Anyways we visited the little shrine which is really the heart of the place then we went back to await the beggining of Mass. The Mass was beautiful, the choir was really good, the music was beautiful, there weren't many people there which made it even more special. The sermon was really good and I learned a quote of Fr. Kentinichs which I will never forget. When talking about how baptism is even more special than your birthday he said, "Every cow has a birthday".

After Mass everyone stayed for a while saying Happy Easter to everyone else. It was such a special Mass I will never forget it.
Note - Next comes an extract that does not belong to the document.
5.947405, 4.110481], [5.874374, 0.066216, 4.077226], [11.586813, 5.862894, 4.085392], [5.806527, 5.817339, 4.068906], [2.926105, 0.008108, 4.435524], [8.618122, 4.801357, 14.803089], [5.123682, 0.323428, 14.794625], [7.432736, -1.529639, 14.757248], [9.705117, -3.195056, 14.703336], [6.164445, 6.741075, 15.112949], [10.639628, 5.193845, 12.661772], [7.128144, 0.565505, 12.727618], [6.538177, 4.532421, 12.671243], [2.952949, -0.035242, 12.699816], [5.281416, -1.819903, 12.809289], [6.786184, 2.531083, 10.599319], [6.19972, 6.631483, 10.604402], [8.552484, 4.879362, 10.619492], [5.040258, 0.222511, 10.613161], [7.387403, -1.498238, 10.654443], [2.964378, -0.041982, 8.639959], [5.370216, -1.829527, 8.570727], [10.593049, 5.242544, 8.56265], [7.076421, 0.476246, 8.52952], [6.442976, 4.599411, 8.540973], [4.964364, 0.260783, 6.600005], [7.329605, -1.469767, 6.220302], [3.887261, 8.364961, 6.541036], [6.237154, 6.695068, 6.580079], [8.476843, 4.867643, 6.575731]]}, "relaxed_by_dft_angstrom": {"symbols": ["Au", "Au", "Au", "Au", "Au", "Au", "Au", "Au", "Au", "Au", "Au", "Au", "Au", "Au", "Au", "Au", "Au", "Au", "Au", "Au", "Au", "Au", "Au", "Au", "Au", "Au", "Au", "Au", "Au", "Au", "Au", "Au", "Au", "Au", "Au", "Au", "Au", "Au", "Au", "Au", "Au", "Au", "Au", "Au", "Au", "Au", "Au", "Au", "Au", "Au", "Au", "Au", "Au", "Au", "Au", "Au", "Au", "Au", "Au", "Au", "Au", "Au", "Au", "Au", "Au", "Au", "Au", "Au", "Au", "Au", "Au", "Au", "Au", "Au", "Au", "Au", "Au", "Au", "Au", "Au", "Au", "Au", "Au", "Au", "Y", "Au", "Au", "Au", "Au", "Au", "Au", "Au", "Au", "Au", "Au", "Au", "Au", "Au", "Au", "Au"], "cell": [[8.748961, -2.91632, 0.0], [2.91632, 8.748961, 0.0], [1.749792, -0.583264, 21.268301]], "positions": [[10.424845, 2.344246, 17.236203], [4.634898, 2.403276, 16.927077], [4.562151, 5.381591, 17.193707], [7.590492, 2.420515, 17.257431], [10.37077, -0.534413, 17.21013], [11.856083, 3.871592, 19.215674], [6.037288, 3.834527, 19.212045], [8.985385, 0.92671, 19.304265], [3.161101, 0.99062, 19.225119], [3.182196, 3.838191, 19.209061], [-0.055974, 0.056782, 0.013521], [10.454135, -0.530134, 21.293886], [10.452268, 2.400167, 21.282236], [2.856498, 2.977975, 0.032728], [2.843873, 5.893838, 0.027321], [1.460686, 1.485132, 2.093026], [10.116945, 1.531375, 2.099021], [10.138296, 4.391521, 2.114062], [4.336517, 4.42048, 2.00548], [7.258722, 1.5576, 2.075966], [2.850107, 3.030201, 4.091517], [2.963338, 5.891189, 4.057275], [5.747832, 2.955113, 4.08437], [8.705507, -0.027847, 4.050878], [8.744968, 2.934364, 4.423146], [2.736895, 1.970789, 14.770098], [11.043255, 3.203072, 14.74966], [4.482428, 4.255635, 14.724351], [6.769858, 2.613061, 14.707073], [9.121846, 0.915494, 15.074537], [4.701314, 2.225756, 12.635787], [4.32587, 6.318804, 12.742614], [9.409871, -1.099964, 12.736624], [8.904792, 2.855928, 12.737029], [11.158708, 1.139562, 12.742522], [9.701273, -3.267057, 10.622689], [9.12758, 0.843256, 10.635185], [2.664373, 2.008591, 10.623681], [10.915892, 3.152814, 10.641621], [4.449853, 4.309113, 10.63366], [8.822388, 2.842172, 8.6173], [2.44124, 4.021333, 8.548963], [4.743253, 2.347833, 8.529498], [4.132678, 6.299174, 8.507924], [9.371698, -1.206009, 8.522084], [10.779336, 3.219834, 6.560748], [4.403265, 4.372828, 6.19602], [6.807053, 2.514396, 6.538772], [9.18374, 0.86126, 6.53803], [2.677836, 1.949594, 6.555262], [4.588971, -0.572604, 17.263825], [10.508491, 5.295695, 16.895314], [7.478727, -0.425292, 17.212307], [1.748039, -0.502687, 17.266937], [7.472326, 5.303897, 17.206528], [6.022952, 0.96948, 19.224664], [8.948193, -2.001483, 19.217565], [6.06277, 6.748352, 19.300481], [8.999364, 3.909056, 19.218945], [9.026611, 6.753546, 19.205733], [5.779145, 2.979424, 0.015581], [7.5426, 5.307437, 21.290929], [4.622649, -0.521334, 21.277638], [8.688157, 5.892055, 0.032971], [5.760865, 0.06518, 0.028947], [7.294261, 4.411606, 2.103596], [4.290413, -1.382694, 2.108505], [4.305402, 1.473917, 2.114259], [7.24357, -1.417246, 2.00841], [4.349206, 7.387181, 2.073244], [8.696718, 5.951153, 4.107293], [5.874684, 0.068135, 4.076843], [11.589187, 5.860781, 4.086169], [5.802674, 5.820063, 4.071235], [2.924177, 0.012605, 4.435991], [8.622968, 4.800488, 14.799799], [5.125819, 0.330507, 14.79333], [7.43592, -1.533919, 14.755099], [9.703609, -3.198493, 14.704736], [6.184082, 6.731303, 15.108452], [10.644251, 5.194418, 12.657589], [7.118262, 0.563562, 12.727378], [6.537189, 4.536854, 12.673693], [2.948308, -0.040919, 12.700219], [5.281917, -1.818936, 12.806825], [6.782256, 2.532098, 10.602166], [6.203281, 6.6308, 10.610033], [8.55485, 4.881401, 10.631288], [5.034459, 0.224582, 10.614253], [7.384244, -1.495947, 10.654384], [2.967813, -0.04612, 8.641661], [5.376112, -1.826713, 8.570161], [10.59474, 5.239844, 8.564035], [7.076923, 0.479428, 8.532475], [6.448075, 4.606721, 8.546124], [4.970502, 0.272878, 6.598736], [7.333304, -1.476264, 6.21896], [3.889496, 8.363022, 6.545978], [6.248491, 6.702391, 6.577674], [8.478044, 4.870683, 6.572523]]}}], "run_times": ["r²SCAN equation of state in the DFT code (1 atoms): 14 s on 16 vCPUs (Intel Xeon).", "vibrations with the learned potential PET-OMat (108 atoms): 68 s on 16 vCPUs (Intel Xeon).", "search for sites, and vibrations, with the learned potential PET-OMat, 4 runs (96 to 108 atoms): 92 to 294 s each on 16 vCPUs (AMD EPYC, Intel Xeon).", "r²SCAN relaxation, 7 runs (96 to 108 atoms): 114 to 602 s each on 16 vCPUs (AMD EPYC, Intel Xeon).", "search for the boundary's structure with the learned potential PET-OMat, 3 runs (96 to 100 atoms): 54 to 71 s each on 16 vCPUs (AMD EPYC, Intel Xeon).", "r²SCAN relaxation, 7 runs (96 to 100 atoms): 173 to 553 s each on 60 vCPUs (AMD EPYC)."]}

Well Happy Easter to all, I hope you have a Blessed and Happy Easter.

Saturday, April 15, 2006

A Chestertonian Easter Egg

Although nearly impossible to read in this picture, this eggs inscription reads,
The men of the east may spell the stars
And times and triumphs mark
But the men signed with the cross of Christ
Go gaily in the dark.

I was having trouble thinking of Easter Egg designs this morning while we were all decorating them for the Easter Egg hunt tomorrow. I decided that this stanza from The Ballad of the White Horse would be quite nice.
I have been working on memorizing the Ballad of the White Horse and now have nearly fifty stanzas commited to memory but the one above was the first I learned. And anyone who loves The Shadow of the Bear as much as I do doubtless has memorized it as well, as it is quoted several times in that marvelous book.

Wednesday, April 12, 2006

Madeliene L'Engle

Several months ago I read A Wrinkle in Time by the above mentioned author and loved it. Therefore I was delighted to learn that there were three more books in that series and read them eagerly. I enjoyed them all particularly the third book, A Swiftly Tilting Planet, whose extremly intriguing mystery and interwoven plot had me completly enthralled.

It was with great excitment you may guess that a few weeks ago I discovered the first book of a different series of hers, Meet the Austins, at a library book sale. My hopes were not disappointed.
It was a wonderful story about a family, who reminded me very much of my family, and the struggles that occur when a spoiled orphaned girl comes to live with them. I read the second book, The Moon By Night, yesterday which was also quite good though I did not like it quite as much as the first. I will soon begin the third, The Young Unicorns, as soon as possible get on to the fourth, A Ring of Endless Light, which I hear is the best.

Wednesday, April 05, 2006

St. Edmund Campion By Harold C. Gardiner

St. Edmund Campion was on his way to being quite high in the Queen Elizabeth's favor when he decided to become a Catholic. He fled from England became a Jesuit and after several years returned to England. Before long he was arrested by the Queen's men, imprisoned, tortured and finally executed.

One thing I learned in this book was that William Shakespeare's father was a fallen away Catholic until he was brought back by a close friend of Fr. Campion. William Shakespeare, aside from being one of the most famous writers of all time was a catholic just like his father.

If All the Swords in England By Barbara Willard, Summary

When his twin Edmund found work in the kings court his twin Simon needed a place somewhere as well. He finds a place with the exiled archbishop, Thomas Beckett through a strange series of events. The brothers are caught up in the battle taking place between the steadfast Archibishop and the changeable King.